The Size:  As the photos show, this is not a large tomato.  We sold them in quarts to individuals and by the pound to restaurants.  They are excellent in sandwiches, but it takes several slices, which is usually a whole tomato.

The History:  Andrey Baranoviski, a Seed Savers Exchange Listed Member and resident of Minsk, Belarus, began sending several different Minsk tomato varieties to North America in the mid-2000s.

Most of the varieties have ‘Minsk’ in their name, so when ordering these tomatoes, be sure to have the full name so that you get the tomato that you wanted.

Experimental Farm Network (EFN) received seed from USDA GRIN and was impressed with its earliness and flavor when grown in the Mid-Atlantic, so began promoting the variety.
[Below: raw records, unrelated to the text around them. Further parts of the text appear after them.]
Simulation summary

The (110) surface of CdSiP2 (I-42d) (18.0 Å film) was studied in r2SCAN meta-GGA, where its surface energy γ equals 0.81 J m⁻².
Within HSE12s, the (110) surface of Hf4ZrC5 (I4/mmm) (4.6 Å film) (remark: doubtful: it includes the strain energy of another functional's geometry) is found to have a surface energy γ of 1.91 J m⁻².
A (100)-oriented surface of Mo$_{2}$WNb$_{3}$ (Cmmm) (film 6.8 angstroms in thickness) was studied in HSE06 hybrid DFT (remark: doubtful: it includes the strain energy of another functional's geometry), where its surface energy γ equals 3.06 J m⁻².
A (10-10)-oriented surface of SrKSb (P6$_{3}$/mmc) (film 20.0 angstroms in thickness) was studied in PET-OMat-S (machine-learned potential), where its surface energy γ equals 0.74 J m⁻².
Within HSE06 hybrid DFT, a (10-10)-oriented surface of SnNiLa$_{3}$ (P6$_{3}$/mmc) (film 19.2 angstroms in thickness) (remark: doubtful: it includes the strain energy of another functional's geometry) is found to have a surface energy γ of 0.60 J m⁻².
Within HSE06 hybrid DFT, the (010) surface of BaO3 (Aea2) (14.3 Å film) is found to have a surface energy γ of 0.38 J m⁻².
Within GGA-PBEsol, a (0001)-oriented surface of Co$_{3}$V (P6$_{3}$/mmc) (film 18.0 angstroms in thickness) (remark: doubtful) is found to have a surface energy γ of 3.01 J m⁻².
Within r2SCAN meta-GGA, a (110)-oriented surface of CdFrI$_{3}$ (C2/m) (film 17.4 angstroms in thickness) is found to have a surface energy γ of 0.08 J m⁻².
Within r2SCAN meta-GGA, a (100)-oriented surface of Ir$_{2}$LaGeSi (I4mm) (film 16.5 angstroms in thickness) is found to have a surface energy γ of 1.61 J m⁻².
Within HSEsol, a (110)-oriented surface of cobalt pyrovanadate (C2/m) (film 9.8 angstroms in thickness) (remark: doubtful: it includes the strain energy of another functional's geometry) is found to have a surface energy γ of 0.49 J m⁻².
Within r²SCAN+SOC, a (010)-oriented surface of PdRbCsSe$_{2}$ (Imm2) (film 7.6 angstroms in thickness) (remark: doubtful: it includes the strain energy of another functional's geometry) is found to have a surface energy γ of 0.39 J m⁻².
Within r2SCAN meta-GGA, a (10-10)-oriented surface of CuAg$_{3}$ (P6$_{3}$/mmc) (film 9.7 angstroms in thickness) is found to have a surface energy γ of 0.99 J m⁻².
Within r2SCAN meta-GGA, a (010)-oriented surface of GaSrSb (Pnma) (film 9.7 angstroms in thickness) is found to have a surface energy γ of 0.71 J m⁻².
The (110) surface of Ag3Cu2 (I4/mmm) (7.9 Å film) was studied in r2SCAN meta-GGA, where its surface energy γ equals 1.16 J m⁻².
The (0001) surface of La4Zn2In (R-3m) (8.4 Å film) was studied in HSE03 (remark: doubtful: it includes the strain energy of another functional's geometry), where its surface energy γ equals 0.70 J m⁻².
Within r2SCAN meta-GGA, the (010) surface of TaNbAsP (Cm) (8.4 Å film) is found to have a surface energy γ of 2.60 J m⁻².
Within r2SCAN meta-GGA, a (010)-oriented surface of AlGa$_{2}$NAs$_{2}$ (Cm) (film 3.7 angstroms in thickness) is found to have a surface energy γ of 0.51 J m⁻².
A (100)-oriented surface of SnCuCa (P4/nmm) (film 6.7 angstroms in thickness) was studied in GGA-PBEsol, where its surface energy γ equals 0.93 J m⁻².
Within r²SCAN+rVV10, a (001)-oriented surface of Al$_{8}$Rh$_{2}$Fe (Immm) (film 16.0 angstroms in thickness) (remark: not the ground state; doubtful: it includes the strain energy of another functional's geometry) is found to have a surface energy γ of 2.03 J m⁻².
Within r2SCAN meta-GGA, the (100) surface of NiCu2Al (I4/mmm) (3.5 Å film) is found to have a surface energy γ of 1.98 J m⁻².
Within GGA-PBEsol, a (110)-oriented surface of ZnSr$_{2}$Ba$_{2}$ (I4/mmm) (film 8.7 angstroms in thickness) is found to have a surface energy γ of 0.42 J m⁻².
A (010)-oriented surface of SnCd$_{2}$Cs$_{2}$Te$_{4}$ (C2/m) (film 9.3 angstroms in thickness) was studied in SevenNet-l3i5 (machine-learned potential), where its surface energy γ equals 0.16 J m⁻².
The (010) surface of IrPTe (Pmn21) (9.8 Å film) was studied in r2SCAN meta-GGA, where its surface energy γ equals 1.31 J m⁻².
Within PET-OMat-S+D3(BJ) (machine-learned potential), a (100)-oriented surface of Cs$_{2}$GeI$_{4}$ (I4/mmm) (film 11.6 angstroms in thickness) is found to have a surface energy γ of 0.17 J m⁻².
A (001)-oriented surface of gadolinium chromite (Pnma) (film 10.5 angstroms in thickness) was studied in MACE-MPA-0+D3(BJ) (machine-learned potential) (remark: not the ground state), where its surface energy γ equals 1.99 J m⁻².
A (100)-oriented surface of HfNi$_{2}$Ge$_{2}$ (I4/mmm) (film 7.6 angstroms in thickness) was studied in SevenNet-0 (machine-learned potential), where its surface energy γ equals 1.34 J m⁻².
Within HSE06 hybrid DFT, the (11-20) surface of KClF6 (R-3) (3.7 Å film) (remark: doubtful) is found to have a surface energy γ of 0.07 J m⁻².
Within r²SCAN+SOC, the (11-20) surface of BaSr2Cu (R-3m) (4.3 Å film) (remark: doubtful: it includes the strain energy of another functional's geometry) is found to have a surface energy γ of 0.47 J m⁻².
Within r²SCAN+D3(BJ)+SOC, a (010)-oriented surface of BiAuPtBaSb (P2$_{1}$/m) (film 9.6 angstroms in thickness) (remark: doubtful: it includes the strain energy of another functional's geometry) is found to have a surface energy γ of 0.81 J m⁻².
A (11-20)-oriented surface of chromium gallium carbide (R-3m) (film 5.7 angstroms in thickness) was studied in HSE06 hybrid DFT (remark: doubtful: it includes the strain energy of another functional's geometry), where its surface energy γ equals 1.71 J m⁻².
The (100) surface of NbPtPd4 (Cmmm) (3.9 Å film) was studied in r2SCAN meta-GGA, where its surface energy γ equals 1.97 J m⁻².
A (110)-oriented surface of Hf$_{6}$N$_{5}$ (C2/m) (film 9.1 angstroms in thickness) was studied in GGA-PBEsol, where its surface energy γ equals 2.52 J m⁻².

While Barnaoviski still offers the seed through Seed Savers Exchange, it’s now possible to purchase the seed from North American growers by googling one of the four names used at the top of this blog post.

In 2017, we had our first tomato from field-grown plants on July 9.  For 2018, we will be growing these tomatoes in our new high tunnel with a goal of producing marketable quantities for July 4th.  I agree with EFN that this tomato shows great promise for Mid-Atlantic commercial and home production for those that want a worthwhile-tasting tomato as early as possible.